The reddish-brown color of cryptomeria bark is made richer as it peels away in long, soft shreds.
The barks of some trees are notable primarily for their texture, with color a secondary feature. Long, vertical strips of shagbark hickory (Carya ovata) bark remain attached to the trunks at their middles, their upper and lower ends curling away from the trunk. The result: a shaggy trunk from top to bottom.
The little blocks of the barks of persimmon (Diospyros virginiana) and flowering dogwood (Cornus florida) give these trunks the texture of alligator hide.
American hornbeam (Carpinus caroliniana), a small understory tree common in eastern woodlands, has a bluish-gray bark that resembles muscle — close-fitting, with the smooth surface broken by sinewy ripples. Another common name for this tree is “musclewood.”
My favorite bark isn’t notable for its color, or even hardly ever noted for its texture — until you take a more studied look. The bark of this tree, hackberry (Celtis occidentalis), is grey, with corky warts and ridges breaking up a smooth background. Especially when lit by low-hanging winter sunlight, these warts and ridges play with shadow and light in a way that evokes those crisp, achromatic photographs of craters on the lunar landscape.
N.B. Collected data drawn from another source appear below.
amorphous Y50Mo50 oxynitride with 30% N by ML-r2SCAN+rVV10 (remark: a learned potential made the glass) -> formation energy -2.61 eV/atom
amorphous As47La16Te37 by ML-r2SCAN+rVV10 (remark: a learned potential made the glass) -> formation energy -0.31 eV/atom
amorphous GaKSiOx (Ga:K:Si = 56:29:15) by ML-r2SCAN+rVV10 (remark: a learned potential made the glass) -> formation energy -2.24 eV/atom
amorphous Si60Ni29B11 oxide by ML-r2SCAN+rVV10 (remark: a learned potential made the glass) -> formation energy -2.67 eV/atom
amorphous ZnAlSnInOx (Zn:Al:Sn:In = 33:29:22:16) by ML-r2SCAN+rVV10 (remark: a learned potential made the glass) -> formation energy -2.13 eV/atom
amorphous SiC (atomic ratio Si:C = 49:51, mass density 2.500 g cm⁻³) by ML-r2SCAN+rVV10 (remark: a learned potential made the glass) -> formation energy 0.26 eV/atom
amorphous potassium germanium oxide (Ge/(K+Ge) = 0.14) by ML-r2SCAN+rVV10 (remark: a learned potential made the glass) -> formation energy -1.75 eV/atom
amorphous Si-Ca-O-N (cation ratio Si:Ca = 90:10, N/(N+O) = 0.59) by ML-r2SCAN+rVV10 (remark: a learned potential made the glass) -> formation energy -1.82 eV/atom
amorphous Ge-O-N (N/(N+O) = 0.22) by ML-r2SCAN+rVV10 (remark: a learned potential made the glass) -> formation energy -1.35 eV/atom
amorphous Al32Cu24P23Y21 oxide by ML-r2SCAN+rVV10 (remark: a learned potential made the glass) -> formation energy -2.88 eV/atom
amorphous Ni–Nb–B (80 at.% Ni, 11 at.% Nb and 9 at.% B) by ML-r²SCAN (remark: a learned potential made the glass) -> formation energy -0.05 eV/atom
amorphous In57Sb34Hf9 oxide by ML-r2SCAN+rVV10 (remark: a learned potential made the glass) -> formation energy -1.92 eV/atom
amorphous HfTaAlOx (Hf:Ta:Al = 36:36:28) by ML-r2SCAN+rVV10 (remark: a learned potential made the glass) -> formation energy -3.32 eV/atom
amorphous Mo–Si–B (15 at.% Mo, 35 at.% Si and 50 at.% B, mass density 2.169 g cm⁻³) by ML-r2SCAN+rVV10 (remark: a learned potential made the glass) -> formation energy 0.23 eV/atom
amorphous W–S (27 at.% W and 73 at.% S) by ML-r2SCAN+rVV10 (remark: a learned potential made the glass) -> formation energy -0.54 eV/atom
amorphous Ni–As–Sb–Se (8 at.% Ni, 25 at.% As, 23 at.% Sb and 44 at.% Se) by ML-r2SCAN+rVV10 (remark: a learned potential made the glass) -> formation energy -0.11 eV/atom
amorphous Si-Ba-Zr-O-N (cation ratio Si:Ba:Zr = 74:20:6, N/(N+O) = 0.28) by ML-r2SCAN+rVV10 (remark: a learned potential made the glass) -> formation energy -2.54 eV/atom
amorphous Si0.934B0.066:H (24 at.% H, mass density 2.313 g cm⁻³) by ML-r2SCAN+rVV10 (remark: a learned potential made the glass) -> formation energy 0.26 eV/atom
amorphous Ge–As–Te–S (14 at.% Ge, 28 at.% As, 23 at.% Te and 35 at.% S) by ML-r2SCAN+rVV10 (remark: a learned potential made the glass) -> formation energy -0.06 eV/atom
amorphous Ge–Sb–S (46 at.% Ge, 19 at.% Sb and 35 at.% S) by ML-r2SCAN+rVV10 (remark: a learned potential made the glass) -> formation energy -0.05 eV/atom
amorphous Ag–Sb–Se (20 at.% Ag, 35 at.% Sb and 45 at.% Se) by ML-r2SCAN+rVV10 (remark: a learned potential made the glass) -> formation energy -0.10 eV/atom
amorphous HfBaTiOx (Hf:Ba:Ti = 53:29:18) by ML-r2SCAN+rVV10 (remark: a learned potential made the glass) -> formation energy -3.58 eV/atom
amorphous Ni–Co–P (73 at.% Ni, 6 at.% Co and 21 at.% P) by ML-r²SCAN (remark: a learned potential made the glass) -> formation energy -0.26 eV/atom
amorphous In/Sn-doped ZnO (15 cation % In and 8 cation % Sn) by ML-r2SCAN+rVV10 (remark: a learned potential made the glass) -> formation energy -1.60 eV/atom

tetragonal CaZnF₄(100) surface (space group I4/mcm), from the bulk band edges by ML-HSE06 => ionisation energy 10.04 eV
hexagonal Li₂CrFe₂GeB₆ (space group P-6) by ML-r²SCAN => formation enthalpy -0.18 eV/atom
monoclinic TiPd₂Pt₈ (space group C2/m) by ML-r²SCAN => plasma frequency 3.36 eV
glassy 74.2SiO₂-17.6Al₂O₃-8.2B₂O₃ (mol%) by ML-r²SCAN+rVV10 (remark: a learned potential made the glass) => modulus of elasticity 69 GPa
BeAs16PbO43 (space group P-1), (001) surface by ML-RPBE => energy of hydrogen adsorption with the revised Perdew–Burke–Ernzerhof (RPBE) functional -1.30 eV
cubic Ti₆YbSb(100) surface (space group Pm-3) by ML-r²SCAN => E_surf 1.50 J m-2
glassy Nb₃₃Zn₈As₅₉ by ML-r²SCAN+rVV10 (remark: a learned potential made the glass) => energy of formation ΔE_f -0.33 eV/atom
tetragonal GaHfNbO₆(110) surface (space group I-4) by ML-r²SCAN+rVV10 => E_surf 1.46 J m-2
formula & symmetry & method & unscreened plasma energy of free electrons [eV] \\
\hline
ordered Ga1.5In0.5Zn & Cm & ML-r2SCAN & 7.52 \\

ML estimates for materials that may not exist

Calculations on SmCuO2 (P3m1, #156) with ML-r2SCAN meta-GGA yield a m_h* of 2.9 m_e. With ML-r2SCAN+U, we obtain for K2MnGe3W3O16 (Cc, #9) a m_h* of 13 m_e. With ML-r2SCAN meta-GGA, we obtain for Cs2TeO2F4 (C2/m, #12) a m_h* of 8 m_e. Calculations on Ba4Te3Se (Pmmm, #47) with ML-r2SCAN+rVV10 yield a m_h* of 0.7 m_e. With ML-r2SCAN+U, we obtain for Fr2KTiCr3F15 (P-1, #2) a m_h* of 25 m_e. With ML-r2SCAN+rVV10, we obtain for AuCrS4 (P2/m, #10) a m_h* of 0.7 m_e. Calculations on Be2Hg3Cl4F6 (Cmc21, #36) with ML-r2SCAN+rVV10 yield a m_h* of 4 m_e. With ML-r2SCAN+rVV10, we obtain for Na2GeAs2S8 (Cm, #8) a m_h* of 2.2 m_e. With ML-r2SCAN meta-GGA, we obtain for Lu2Mg3Al2Ni3O12 (Pccn, #56) a m_h* of 2.8 m_e. With ML-r2SCAN meta-GGA, we obtain for Ca3NBr3 (P21/m, #11) a m_h* of 10 m_e. With ML-r2SCAN meta-GGA, we obtain for La2GeTaN5 (Cmc21, #36) a m_h* of 1.2 m_e. Calculations on C16H18BrN3O2 (P-1) with ML-r2SCAN+rVV10 yield a m_h* of 10 m_e. With ML-r2SCAN+rVV10, we obtain for SrCeS3 (P4/m, #83) a m_h* of 1.7 m_e. Calculations on W3TiO6 (P1, #1) with ML-r2SCAN+U yield a m_h* of 4 m_e. Calculations on NaScTiO4 (Pnma, #62) with ML-r2SCAN+rVV10 yield a m_h* of 2.7 m_e. Calculations on Cs2Ba2O3 (P21/c, #14) with ML-r2SCAN meta-GGA yield a m_h* of 4 m_e. Calculations on Li2TlAlSe4 (I-4, #82) with ML-r2SCAN+rVV10 yield a m_h* of 1.1 m_e. Calculations on Ga4SbAsP2 (Pmn21) with ML-HSE06 with spin-orbit coupling where it matters, averaged at 300 K, over all directions yield an average hole effective mass (HSE06) of 0.3 m_e. With ML-r2SCAN meta-GGA, we obtain for CsRb2Ni3Mo3O18 (I-42m) a m_h* of 9 m_e. Calculations on KNaCeF6 (P-3) with ML-r2SCAN meta-GGA yield a m_h* of 16 m_e. With ML-r2SCAN+rVV10, we obtain for K2SrThSe4 (P2/m) a m_h* of 1.3 m_e. With ML-r2SCAN+rVV10, we obtain for K2Sr3Ge2S8 (Pna21, #33) a m_h* of 4 m_e. With ML-r2SCAN meta-GGA, we obtain for GdLu2AgMo3O14 (I-4, #82) a m_h* of 9 m_e. With an ML model of a calculation of effective masses (r2SCAN on HSE06+D3's structure, without spin-orbit coupling), we obtain for MgIBr (R-3m, #166) an avg. m_h* of 1.4 m_e.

{"compound": "triclinic Be4 K1 Mg4 Rb1 Sb6", "space_group": "P-1, triclinic", "method": "ML-HSE06", "predicted band-gap energy [eV]": 1.16}
{"compound": "trigonal Fe1 La15 Na3 S1 Te24", "space_group": "P3, trigonal", "method": "ML-HSE06", "predicted band-gap energy [eV]": 1.66}
{"compound": "tetragonal O3 Sc1 Tl1", "space_group": "P4_2/m, tetragonal", "method": "ML-HSE06", "predicted band-gap energy [eV]": 2.48}
{"compound": "MnSn2MoO10", "space_group": "P21/c", "method": "ML-HSE06", "predicted band-gap energy [eV]": 2.05}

At the ML-r2SCAN+rVV10 level, YScTe3Se (P-1, No. 2) (temperature: 300) shows a mean κ_lat at 300 K with no phonon–isotope scattering (r2SCAN phonon BTE) of 1.1 W m⁻¹ K⁻¹. According to ML-DFT-r2SCAN, SrZn3Te4 (I-42m, No. 121) has a mean κ_lat at 300 K with no phonon–isotope scattering (r2SCAN phonon BTE) of 1.1 W m⁻¹ K⁻¹. According to ML-DFT-r2SCAN, Sr3CaLa8H32 (Pm, No. 6) (temperature: 300) has a mean κ_lat at 300 K with no phonon–isotope scattering (r2SCAN phonon BTE) of 4 W m⁻¹ K⁻¹. At the ML-DFT-r2SCAN level, CaGa2Se4 (P21/c) shows a mean κ_lat at 300 K with no phonon–isotope scattering (r2SCAN phonon BTE) of 0.8 W m⁻¹ K⁻¹. According to ML-DFT-r2SCAN, ordered Hf0.5Zr0.5O2 (P-1, No. 2) has a mean κ_lat at 300 K with no phonon–isotope scattering (r2SCAN phonon BTE) of 10 W m⁻¹ K⁻¹. At the ML-DFT-r2SCAN level, YZrO2N (Pna2_1, No. 33) (temperature: 300 K) shows a lattice thermal conductivity κ_pure of isotopically pure material of 7 W m⁻¹ K⁻¹. According to ML-DFT-r2SCAN, ScGaHfO5 (P2_1/m, No. 11) (temperature: 300 K) has a lattice thermal conductivity κ_pure of isotopically pure material of 10 W m⁻¹ K⁻¹. According to ML-DFT-r2SCAN, Ac(OH)Br2 (P21/m) (at 300 K) has a lattice thermal conductivity κ_pure of isotopically pure material of 1.4 W m⁻¹ K⁻¹.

If you want to consider bark effect of any tree or shrub you might plant, it’s best go to an arboretum to see mature specimens. Not to dissuade anyone from planting a tree or shrub for the beauty of its bark, but the “craters and valleys” of hackberry bark, the mottling of sycamore bark — the bark character of many trees and shrubs, in fact — does take time to develop. Even paper birch bark is smooth and reddish brown on young stems; it takes some age before the stems are embraced in their characteristic white, peeling raiment.